Using the India Today article on the Chilwaha village school, what are the answers to these questions?
1. Which prize did Madhya Pradesh's Education Guarantee Scheme win under the 1998 International Innovations Awards Programme?
2. To whom did the village panychayat's drafted application go?
3. Who heads the school's committee?

Page text:
───
SELF-HELP IS A SURESHOT RECIPE FOR SUCCESS,
AS THESE AWARD WINNERS PROVE


India Today, January 4, 1999

Nestling in the Satpuras, picturesque Chilwaha had a problem. The village school teachers often played truant. "Our children" remembers Manohar Singh, a local farmer, "couldn't read even after three years." Fed up with teachers who treated their vocation as a state government-funded sinecure, the villagers decided on direct action.

That was a year ago. Before Madhya Pradesh's Education Guarantee Scheme(EGS) won the gold prize under the 1998 International Innovations Awards Programme of the Commonwealth Association for Public Administration and Management.

The residents of Chilwaha decided to open their own, parallel school. The village panchayat drafted an application to the district panchayat. Next it hired a teacher. A local resident offered his verandah-and the school was born. Today Singh's four daughters study there. They have learnt to read and write as well. Says Onkar Singh, the farmer who heads the school's committee: "We control the teacher. He knows he'll be sacked if he does not teach."
───
Provided material:
-0.041", "H 0.469 -0.032 -4.227", "H -0.961 -0.122 -3.640"], "the products' complex": ["O -1.561 2.273 -0.362", "Si -0.938 1.489 -1.675", "O 0.651 1.799 -1.849", "O -1.281 -0.087 -1.465", "O -1.661 1.923 -3.073", "Ti 2.034 -0.469 1.066", "O 3.392 -0.849 1.875", "O 0.677 -2.031 1.258", "O 2.490 -1.304 -0.750", "F 2.156 1.236 0.312", "O 0.926 0.368 2.592", "O -1.789 -1.209 0.911", "O 0.557 -1.931 -2.325", "O -1.522 1.166 2.134", "H -1.463 3.237 -0.310", "H 1.245 1.646 -1.081", "H -1.531 -0.478 -0.584", "H -0.152 -1.281 -2.100", "H -0.298 -1.797 1.151", "H 1.750 -1.559 -1.408", "H 0.941 -0.067 3.461", "H -0.014 0.706 2.441", "H -1.334 2.698 -3.554", "H -2.563 -1.781 1.035", "H -1.898 -0.433 1.514", "H 0.839 -2.831 0.732", "H 0.754 -1.787 -3.263", "H 3.172 -1.993 -0.785", "H -1.579 1.678 1.291", "H -2.002 1.670 2.809"]}, "run_times": ["search by a learned potential (OrbMol-v2) plus a model of solvation (30 atoms): 673 s on 32 vCPUs (Intel Xeon).", "convergence of saddles, with the descents to their ends, by B3LYP-D4 in C-PCM water, in PySCF, 5 runs (30 atoms): 702 to 1,742 s each on 16 vCPUs (AMD EPYC, Intel Xeon).", "relaxation of the lowest candidates by B3LYP-D4 in C-PCM water, in PySCF, 4 runs (30 atoms): 669 to 1,280 s each on 16 vCPUs (AMD EPYC, Intel Xeon).", "vibrations by B3LYP-D4 in C-PCM water, in PySCF, 8 runs (30 atoms): 779 to 1,361 s each on 32 vCPUs (AMD EPYC, Intel Xeon).", "def2-TZVPD single points in PySCF, in four functionals in SMD water, and in ωB97M-V also in C-PCM and a vacuum, 9 runs (30 atoms): 868 to 1,142 s each on 8 vCPUs (AMD EPYC).", "search by a learned potential (OrbMol-v2) plus a model of solvation, 2 runs (15 atoms): 167 to 392 s each on 16 vCPUs (AMD EPYC).", "relaxation of the lowest candidates by B3LYP-D4 in C-PCM water, in PySCF (15 atoms): 236 s on 8 vCPUs (AMD EPYC).", "vibrations by B3LYP-D4 in C-PCM water, in PySCF (15 atoms): 231 s on 16 vCPUs (AMD EPYC).", "relaxation of the lowest candidates by B3LYP-D4 in C-PCM water, in PySCF, 4 runs (2 to 15 atoms): 12 to 165 s each on 4 vCPUs (AMD EPYC, Intel Xeon).", "vibrations by B3LYP-D4 in C-PCM water, in PySCF, 4 runs (2 to 15 atoms): 7 to 311 s each on 4 vCPUs (AMD EPYC).", "search by a learned potential (OrbMol-v2) plus a model of solvation, 3 runs (2 to 9 atoms): 11 to 208 s each on 4 vCPUs (AMD EPYC).", "def2-TZVPD single points in PySCF, in four functionals in SMD water, and in ωB97M-V also in C-PCM and a vacuum, 5 runs (2 to 15 atoms): 11 to 328 s each on 4 vCPUs (AMD EPYC, Intel Xeon)."]}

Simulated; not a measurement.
{"series": "Added H atoms in amorphous In–Ga–Zn oxides with Ga:Zn = 1:2", "what_changes": "In's share of the cations, and the rate of cooling where the members' names differ in it", "about": "These values are gathered from the members' own records, and the series may have further members that aren't given here. A pair of members is compared in the methods that have both. The methods disagree on it if two put it in opposite orders, each by more than any stated margin, and it's otherwise too close to tell if one is within that margin. Signs are counted likewise. A percentage is null where the mean size is within the margin. Agreement between methods doesn't show that they're right.", "quantities": [{"quantity": "the share of sites that aren't at charge +1 with the Fermi level at the conduction edge, before any hop, in %", "methods_and_checks": ["Plane-wave PAW DFT, in periodic amorphous cells of about 72 metal atoms that a learned potential quenched and r²SCAN relaxed. r²SCAN found the structures, and the hybrids are single points there. DD-PBE0 has 1/ε∞ of exact exchange, and HISS is a double range-separated hybrid. \"HSE06, relaxed\" is no single point, but has each structure converged again in HSE06. At each charge DFT relaxed starting structures about the site, and for a full shell that stayed there a learned potential proposed more. The lowest form at the site was taken, which needn't be the lowest in the cell. Where hops were searched, it then settled, step by step, into any lower minimum that it reaches, with its electrons kept, over less than 0.2 eV or before any hop, and values are for the settled form unless they say otherwise. H was searched throughout one sphere, of radius 3.5 Å about an O, so its forms lie at different places. At +1 it's a hydroxyl. At −1 it was searched as H⁻ on metal, and separately as a hydroxyl beside two electrons that metals trap, and a level takes the lower of those in each method unless it says otherwise. That second search mostly began by drawing two metals together as the O between them made way. It had no learned potential, hops or settling, so how fast its form arises is unknown, and charge 0 wasn't started from it. A formation energy has the Fermi level at the conduction edge, counts O from ½O₂ and H from ½H₂ at rest, and has Kumagai and Oba's correction for a charge's images. A level (q/q′) is the Fermi level at which those charges tie. Levels are counted from the same method's conduction edge in the perfect cell, with its atoms at rest, so a negative one is in the gap and a positive one in the band. A site that traps nothing in r²SCAN counts as a donor in the hybrids too, in which no search was made. From each method's conduction edge, 29 levels lay on average 0.57 eV higher in r²SCAN than in the RPA with G₀W₀'s edge, and 0.40 higher in HSE06 (19 and 14% of G₀W₀'s gap). DD-PBE0's and HISS's differed from the RPA's by 2 and 5% of it (root mean squares), though their gaps are 17% wider. In a larger sample r²SCAN's offset from the RPA was about 60% greater in Ga₂O₃ than in In-rich films, and HSE06's 35% (from seven and eight levels), so both probably understate a fall in levels with Ga. Shallow forms may ionise in a larger cell, and are commonest in films with little Ga. We found no measured thermodynamic level or formation energy of this defect in an amorphous film, so those and their trends with composition are unchecked. r²SCAN and HSE06 make H a shallow donor in crystalline ZnO, In₂O₃ and β-Ga₂O₃, as H or muonium is observed to be, while DD-PBE0 and HISS put its (+1/−1) level 0.3 eV under β-Ga₂O₃'s conduction edge. In dense amorphous InGaZnO₄ each method makes the lowest H⁺ stabler than the lowest H⁻ up to the conduction edge, in all eight cells, and in HSE06 no neutral atom was stable at any of 58 sites, as measured carriers and muons imply. A hydroxyl beside two trapped electrons, which was searched after that check, is stabler than the cell's lowest H⁺ at the edge in one of them in DD-PBE0 and HISS, and in none in r²SCAN or HSE06. With no bar set, H⁻'s filled level there (at the 50 or so sites where it stood out from the valence band) 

growth there is unsure. Up to 400 °C the film is etched as IrO3 in only some functionals (400 °C in rev-vdW-DF2; 100 to 400 °C in RPBE), so that may be their error. At 100 °C that gas's vapour pressure is about 1e-16 Pa in rev-vdW-DF2, 1e-25 Pa in r²SCAN+rVV10, 1e-17 Pa in optB88-vdW and 1e3 Pa in RPBE.", "rev-vdW-DF2": 125.0, "r²SCAN+rVV10": 50.0, "optB88-vdW": 200.0, "RPBE": 0.0}], "agreement": {"margin": 25.0, "all methods but RPBE": {"on_each_member's_sign": {"agree": 2, "disagree": 0}, "on_each_pair's_order": {"agree": 0, "disagree": 0, "too_close_to_tell": 1}}, "all methods": {"on_each_member's_sign": {"agree": 0, "disagree": 0, "too_close_to_tell": 2}, "on_each_pair's_order": {"agree": 0, "disagree": 0, "too_close_to_tell": 1}}, "r²SCAN+rVV10 against rev-vdW-DF2": {"on_each_member's_sign": {"agree": 2, "disagree": 0}, "on_each_pair's_order": {"agree": 1, "disagree": 0}, "mean_difference": -75.0, "mean_absolute_difference_as_percent_of_the_mean_size": 50.0, "mean_absolute_difference_in_changes_between_members_as_percent_of_their_mean_size": 0.0}, "optB88-vdW against rev-vdW-DF2": {"on_each_member's_sign": {"agree": 2, "disagree": 0}, "on_each_pair's_order": {"agree": 0, "disagree": 0, "too_close_to_tell": 1}, "mean_difference": 37.5, "mean_absolute_difference_as_percent_of_the_mean_size": 25.0, "mean_absolute_difference_in_changes_between_members_as_percent_of_their_mean_size": 150.0}, "RPBE against rev-vdW-DF2": {"on_each_member's_sign": {"agree": 0, "disagree": 0, "too_close_to_tell": 2}, "on_each_pair's_order": {"agree": 0, "disagree": 0, "too_close_to_tell": 1}, "mean_difference": -150.0, "mean_absolute_difference_as_percent_of_the_mean_size": 100.0, "mean_absolute_difference_in_changes_between_members_as_percent_of_their_mean_size": 100.0}}}]}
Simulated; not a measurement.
{"formula": "NiB4", "space_group": "Cm", "property": "orbital make-up of the electronic states", "method": {"name": "r²SCAN, with Löwdin's projections of the states", "program": "our DFT code", "known_error": "In our tests on 61 crystals, our DFT code and VASP agreed within 0.05 eV on a centre and 1 point on a share nine times in ten, but another choice of orbitals often changes a share by 10 to 60% of itself, and typically moves a centre by 0.1 eV, or by 0.3 for an early metal's d and 0.7 for a metal's p."}, "notes": ["Our DFT code projects the states on free atoms' orbitals, made orthogonal by Löwdin's method, and our own script averages over energy, so counts and shares are approximate.", "A shell's centre is the mean energy of the middle 80% of its filled states, over all its element's atoms, and its marks are the means around their 10% and 90% points. Its count includes its share of the bonds, so a formally empty shell has one too.", "Energies are from the Fermi level, and states are counted down to −12 eV, or −17 for B 2p. A shell may have gaps between its marks, so its centre is a mean and needn't be a level. Weight in a distant band can pull a mark far out, and the centre too.", "Densities of states are of both spins, and are converged to about 5%, except beside narrow peaks and in dips. Those at the Fermi level are averaged over about 0.1 eV, so beside a steep edge they take in its tail.", "The rest of the states lies in shells that aren't named, such as most elements' outer s, or in no orbital, as between the atoms. Most metals' empty p shells aren't projected on, so their neighbours' counts and shares take in part of that weight."], "values": {"filled_shells": {"Ni 3d": {"electrons_per_atom": 8.7, "centre_eV": -2.37, "lower_mark_eV": -4.9, "upper_mark_eV": -1.0}, "B 2p": {"electrons_per_atom": 2.5, "centre_eV": -6.31, "lower_mark_eV": -12.4, "upper_mark_eV": -2.0}}, "states_at_the_fermi_level_per_eV_per_atom": 0.19, "mean_states_per_eV_per_atom_in_ranges_from_the_fermi_level": {"−1.5 to 0 eV": 0.44, "−0.3 to 0 eV": 0.12, "0 to 0.3 eV": 0.2, "0 to 1.5 eV": 0.15}, "shares_at_the_fermi_level_percent": {"Ni 3d": 52, "B 2p": 39, "the rest": 9}, "states_at_the_fermi_level_per_eV_per_atom_of_its_element": {"Ni 3d": 0.5, "B 2p": 0.094}}, "structure": {"cell": {"a": 5.785, "b": 2.817, "c": 4.697, "beta": 99.72}, "sites": [["Ni", "2a", 0, 0, 0], ["B", "2a", 0.1933, 0, 0.3887], ["B", "2a", 0.3874, 0, 0.6838], ["B", "2a", 0.4915, 0, 0.3318], ["B", "2a", 0.6876, 0, 0.6556]], "relaxed_in": "r²SCAN", "starting_structure": "a calculated one from the Alexandria database"}, "ground_state": {"method": "r²SCAN", "program": "our DFT code", "energy_above_hull_meV_per_atom": 112, "magnetic_order": "none"}, "notes_on_the_results": {"notes": ["Within 1.5 eV of the Fermi level the density of states, per eV and atom and averaged over about 0.1 eV, is highest (0.85) at −1.45 eV. Within 1.5 eV of the Fermi level it is lowest (0.12) at −0.20 eV."]}, "run_times": {"this_property": ["Our DFT code, r²SCAN single point with density of states (5 atoms, 1,568 k-points, 9,464-point k-mesh for the density of states): 31 s on 16 vCPUs (AMD EPYC)."]}}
───
Written solution:
1. The gold prize.
2. The district panchayat.
3. Onkar Singh, a farmer.